Review by Cole Groth
Have you wondered what comes after death? Of course you have. The concept of life after death is foundational to religion, and it’s one of those few things in life without true explanation. Angel Studios looks to explain the thought process of what happens after death in their faith-based documentary, After Death, which explores near-death experiences. It does a remarkable job of appearing as a scientific and well-intentioned documentary, and for the most part, it is. Unfortunately, it falls into an agenda by the end and loses a lot of the goodwill it starts with through preachy appeals to Christianity.
After Death gathers dozens of well-documented survivors of near-death experiences. Raymond Moody, Michael Sabom, Don Piper, and Mary Neal make up just a few of the reputable subjects in this documentary. It’s a functionally simple film that brings people together to talk about their near-death experiences, basking in their thought processes. We learn about how common these experiences are, what they can tell us about the human brain, and how the field of psychology has changed because of these experiences.
I’m not particularly religious, so I’m naturally cautious of any faith-based documentary, as they tend to turn into propaganda-ridden and fact-less films. In a medium all about facts, that’s just about the worst thing you can do. Because of this skepticism, I made sure to do some research of my own while watching this. Rest assured, this is a primarily scientific documentary. There’s plenty of research to back up claims of near-death experiences, and with that in mind, it’s mighty interesting. Getting a glimpse into the stories of people who experienced these insane things with a close brush to death opened my eyes to psychology and my views on death.
Each person’s story is recreated with actors. Sometimes, it works pretty well. Other times, it winds up being needless and cheesy. There’s something a little bit stupid about watching a person describe an emotional low in his life — all while some actor overacts in some sappy scene. The portrayals of these out-of-body events are done in a pretty exciting way, though, designed to be trippy and interesting. Overall, the production value can be seen as a mixed bag. Some polish would’ve made it feel more like a theatrical release, rather than a Lifetime-esque crime/thriller.
There’s nothing more annoying than having an agenda pushed on you. If you’re planning on seeing this in a theater, you’re probably already a Christian and will love the come-to-Jesus moments that the interviewees go through. Now, this film doesn’t go as far as to proclaim Jesus as the one and only savior. Similar to Sound of Freedom, while the religious or political motivations may be clear of the creators, it’s not so egregious that only Christians can watch this. There are some interviewees who reveal themselves as hardcore born-again Christians, and these people are easily the weakest ones interviewed. It feels like a bait-and-switch when these people all explain they became Christians after seeing God in the afterlife, and it manages to be a pretty eye-rolling way to end the documentary.

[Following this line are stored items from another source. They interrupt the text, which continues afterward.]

DFT results

| Formula | Space group | Case | Theory | Remark | Result |
|---|---|---|---|---|---|
| a-Si3N4 slab terminated by NH2 (4.3 nm⁻²) and NH (4.3 nm⁻²) | - | reaction N-H* + Hf(NMe2)4 → N-Hf(NMe2)3* + HNMe2 (Hf(NMe2)4 = tetrakis(dimethylamido)hafnium) at a full inhibitor layer of acetic acid (bound by AcOH + NH2* → C2H3O2* + NH3; 4.3 per nm²), less one molecule per cell,, cell footprint 1.16 nm², gas pressure set to 10 Pa | transition-state theory on HSE06-D3(BJ)//r2SCAN+rVV10 | not checked against measurements; its edge-sharing tetrahedra may be unusually reactive; one patch of a glass that a learned potential made; the slab has a lower form; with estimated vibrations | Arrhenius activation energy of the reaction from the adsorbed state (250 °C) 1.29 eV; log10 of the rate constant of the reaction from the adsorbed state in s⁻¹ (250 °C) 0.7; log10 of the reverse rate constant in s⁻¹ (250 °C) 4.6; log10 of the reaction probability per collision (250 °C) -11.2 |
| Ca-substituted m-phase HfO2 (P21/c) with a Ca cation fraction of 3.12% and a compensating O-vacancy fraction of 1.56% | - | in-plane lattice fixed to the polar phase's (111) plane at +3% biaxial strain, most stable orientation of this phase, one Hf31CaO63 special quasirandom structure | DFT (LDA) | not checked against measurements | shortest edge of the pseudocubic cell 4.919 Å; middle edge of the pseudocubic cell 5.082 Å; longest edge of the pseudocubic cell 5.288 Å |
| the reaction CH3C(CH)CH* → CH2C(CH)CH* + H* on Si-terminated hexagonal MoSi2(10-11) | - | - | optB88-vdW//rev-vdW-DF2 | not checked against measurements | reaction energy (each species adsorbed separately) 0.27 eV |
| Si–O bond-breaking reaction in the etching of SiO2 by aqueous OH⁻ with N(CH3)4⁺, modeled by the Si(OH)F2-OSiH3 cluster | - | microsolvated by 3 additional H2O, c(preassociated etchant) = 1 mol/L, competing associative path, not the lowest path found | ωB97M-V/C-PCM//B3LYP-D4 | this method missed its lab check | Gibbs energy barrier at 25 °C (largest rise from the reactants or any minimum reached first) 59.4 kJ/mol |
| gas-phase ligand-exchange reaction SiF4 + SiH3N(CH3)2 → SiF3N(CH3)2 + SiH3F | - | - | CCSD(T)//ωB97X-D3(BJ) | not checked against measurements | reaction enthalpy at 298 K -10.8 kJ/mol |
| cubic C | #227 | pulled along [111] under a steady isostatic pressure of 4 GPa, otherwise free to deform, stress and strain zeroed after pressurization | DFT (r2SCAN) | - | strain enthalpy (at 13.2% tensile strain) 268.5 meV/atom; strain enthalpy (at 13.8% tensile strain) 285.2 meV/atom; strain enthalpy (at 14.4% tensile strain) 304.1 meV/atom; strain enthalpy (at 15% tensile strain) 322.6 meV/atom |
| the gas-phase reaction [La(NCO)3]2 → 2 La(NCO)3 | - | - | PBE0-D3(BJ) | not checked against measurements; the dimer is a loose pair | dissociation enthalpy at 298 K 249.1 kJ/mol; reaction entropy at 298 K and 1 bar 245 J/(mol K) |
| clean (0001) facet of Ru | - | reaction [C6H6N]* + Ru(dmbd)(CO)3 → [C6H6N]Ru(dmbd)(CO)2* + CO (Ru(dmbd)(CO)3 = tricarbonyl(2,3-dimethylbutadiene)ruthenium) at a full inhibitor layer of aniline (bound by aniline → C6H6N* + ½ H2; 1.9 per nm²), cell footprint 1.57 nm², gas pressure set to 10 Pa | transition-state theory on rev-vdW-DF2//r2SCAN+rVV10 | not checked against measurements; from a constrained structure, not a true saddle; the product can fall back, so it assumes a further step that takes 1 s; with estimated vibrations | log10 of the net rate per site in s⁻¹, ignoring competing reactions (150 °C) -2.1; log10 of the net rate per site in s⁻¹, ignoring competing reactions (250 °C) -2.3; log10 of the net rate per site in s⁻¹, ignoring competing reactions (350 °C) -3.0 |
| H adatoms on the Ni-terminated (100) surface of δ-Ni2Si (axes b < a < c) | - | lateral cell area: 1.05 nm² | RPBE//rev-vdW-DF2 | not checked against measurements; the surface itself rearranges; at best metastable in rev-vdW-DF2 | mean formation energy per adsorbate (23.9 per nm², against H2(g)) 0.25 eV |
| a-SiN:H ([H] = 20 at.%, cell composition Si44N62H26) | - | one Ar atom, transition state at the bottleneck of one cell, ring of 8 Si and 8 N atoms, centered 1.36 Å from the nearest atom of the unperturbed glass, shortest contact Ar–H 2.22 Å | r2SCAN+rVV10 | the glass is a bond-switching model | harmonic wavenumber of the guest with the glass held still (highest mode) 330 cm-1; harmonic wavenumber of the guest with the glass held still (2nd highest mode) 210 cm-1 |
| gas-phase reaction Ru(chd)(CO)3 → Ru(chd)(CO)2 + CO | - | chd: 1,3-cyclohexadiene | a collision-limit estimate on PBE0-D3(BJ) | not checked against measurements | log10 of an upper bound on the high-pressure rate constant in s⁻¹ (200 °C) -1.1; log10 of an upper bound on the high-pressure rate constant in s⁻¹ (300 °C) 2.3; log10 of an upper bound on the high-pressure rate constant in s⁻¹ (400 °C) 4.7 |
| gas-phase dissociative ionization e⁻ + SiCpMe → SiCp⁺ + CH3 + 2 e⁻ | - | - | r2SCAN-D4//ωB97X-D3(BJ) | not checked against measurements | thermochemical threshold energy at 0 K 7.79 eV |
| 3C-SiC | #216 | substitutional Pb impurity at the C site | hybrid DFT (HSE06) | - | zero phonon line (electron capture at charge +1) 1.13 eV; relaxation energy (electron capture at charge +1) 0.38 eV; mean phonon energy (electron capture at charge +1) 78 meV; lower bound on the Huang Rhys factor (electron capture at charge +1) 4.8; classical barrier to nonradiative capture (electron capture at charge +1) 0.37 eV; emission peak if radiative (electron capture at charge +1) 0.75 eV |
| H/Si(001)-(2×1) with ε∥ = −3.0% | - | reaction Si3H8(g) + H* → SiH3* + Si2H6(g) (exchange with a surface group; the molecule's Si atom gives one of its own H atoms to the leaving group, and takes the surface's) at a surface Si atom, lateral cell area of 2.22 nm² | transition-state theory on rev-vdW-DF2//r2SCAN+rVV10 | not checked against measurements; a higher saddle may lie on the way; a lower path may exist | log10 of the rate constant of crossing the barrier in s⁻¹ (from the adsorbed state, 800 °C) 5.0; log10 of the rate constant of crossing the barrier in s⁻¹ (from the adsorbed state, 1000 °C) 6.2 |
| the gas-phase reaction GeH3(SiMe3) → GeH2 + SiHMe3 | - | - | ωB97M-V//PBE0-D3(BJ) | not checked against measurements | reaction enthalpy at 298 K 154.8 kJ/mol; Gibbs energy of reaction at 298 K and 1 bar 110 kJ/mol; Gibbs energy of reaction at 500 K and 1 bar 80 kJ/mol; Gibbs energy of reaction at 700 K and 1 bar 49 kJ/mol |
| an isolated pair of neutral Si and Ag atoms | - | lowest electronic state found, positive if the Ag end is positive | scalar-relativistic r2SCAN | - | dipole moment (0.2 Å apart) -0.18 D; dipole moment (0.25 Å apart) -1.25 D; dipole moment (0.3 Å apart) -0.88 D; dipole moment (0.35 Å apart) 0.13 D; dipole moment (0.4 Å apart) 0.04 D; dipole moment (0.45 Å apart) 0.34 D |
| BF2(ads) → BF(ads) + F(ads) on Mo(321) at a B precoverage of 23.4 nm⁻² | - | lateral cell area: 1.11 nm² | rev-vdW-DF2 | the layer has a lower arrangement that the search missed; the barrier may be too high, as the path starts above the reactants' lowest state; the surface itself rearranges; the layer rearranges into a lower form than its reference | B-F distance in the transition state (breaking bond) 2.08 Å; magnitude of the transition state's imaginary frequency (rigid slab) 239 cm-1; net Bader charge on the adsorbate in the transition state -0.53 e; zero-point correction to the forward barrier -0.05 eV |
| gaseous Zr(OH) | - | name: hydroxozirconium | PBE0-D3(BJ)//ωB97X-D3(BJ) | - | electronic energy of the quartet relative to the doublet 0.01 eV |
| a-TiO2 (4.1 OH/nm²) | - | MoOCl4 adsorbed, cell footprint 1.46 nm², gas pressure set to 10 Pa | transition-state theory on r2SCAN+rVV10 | not checked against measurements; one patch of a glass that a learned potential made | log10 of the equilibrium fractional coverage by the intact molecule, ignoring reactions (250 °C) -2.8 |
| reaction Zn(hfac)* → Zn* + hfac* on Ir(111) | - | hfac: hexafluoroacetylacetonate | rev-vdW-DF2 | - | Zn-O distance in the transition state (breaking bond) 2.65 Å; magnitude of the transition state's imaginary frequency (rigid slab) 41 cm-1; net Bader charge on the adsorbate in the transition state -0.60 e; zero-point correction to the forward barrier -0.03 eV |
| oxygen vacancy with incorporated fluorine near the interface of amorphous SiO2 on amorphous InGaZnO4, model 2 | - | z = 0.4 Å into amorphous SiO2, with z = 0 at interface 1 | hybrid DFT (HSE06) | one site in one model | net spin moment (charge state 0) 1 μB; length of the F atom's shortest bond, to Si (charge state 0) 1.64 Å; intrinsic atomic orbital (IAO) charge of the F atom (charge state 0) -0.49 e; largest Hirshfeld spin of one atom, on In (charge state 0) 0.52 μB |
| clean TiN(100) surface | - | reaction tBuCOOH → O2CtBu* + H* (by O-H scission, with the H going to the surface's N; tBuCOOH = pivalic acid), slab cell with a surface area of 1.16 nm² | r2SCAN+rVV10 | not checked against measurements | reaction energy (from the separated reactants to the adsorbed products) -2.02 eV |
| transition state for gas-phase ligand exchange between Nb(CH3)3Cl2 and SiH2Cl2 to give Nb(CH3)2Cl3 and SiH2ClCH3 | - | on the singlet surface | ωB97X-D3(BJ) | - | Nb-C distance (breaking bond) 2.19 Å; Nb-C Mayer bond order (breaking bond) 0.86; Si-Cl distance (breaking bond) 2.21 Å; Si-Cl Mayer bond order (breaking bond) 0.80; Nb-Cl distance (forming bond) 2.74 Å; Nb-Cl Mayer bond order (forming bond) 0.40 |
| polar orthorhombic (Pca21) HfO2 with W on 6.25% of the cation sites and compensating vacancies on 3.12% of the cation sites | - | stress-free, one quasi-random Hf29W2O64 cell, uniform polarization reversal with the polar and spacer layers swapping roles | DFT (LDA) | the same calculation in r2SCAN+rVV10 missed its lab check; real films switch at far lower fields | intrinsic coercive field from the path's steepest slope (forward) 18.5 MV/cm; intrinsic coercive field from the path's steepest slope (backward) 17.9 MV/cm |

Throughout the credits, the filmmakers beg audiences to participate in a pay-it-forward thing, where you can pay for other people’s tickets. It’s a smart marketing strategy because rich audience members can spend a disproportional amount of money on tickets and let dozens of other people watch the film in a theater. I can’t help but think that the whole thing is a bit of a grift, though. The film isn’t presented to be nearly as important as the subject matter of Sound of Freedom, so why is a huge QR code shown on screen throughout the credits? After Death has a bit of a credibility issue. To be clear, the documentary is still good for the most part, but without the religious stuff, it would’ve been leagues better than the final result.
After Death is playing in theaters now.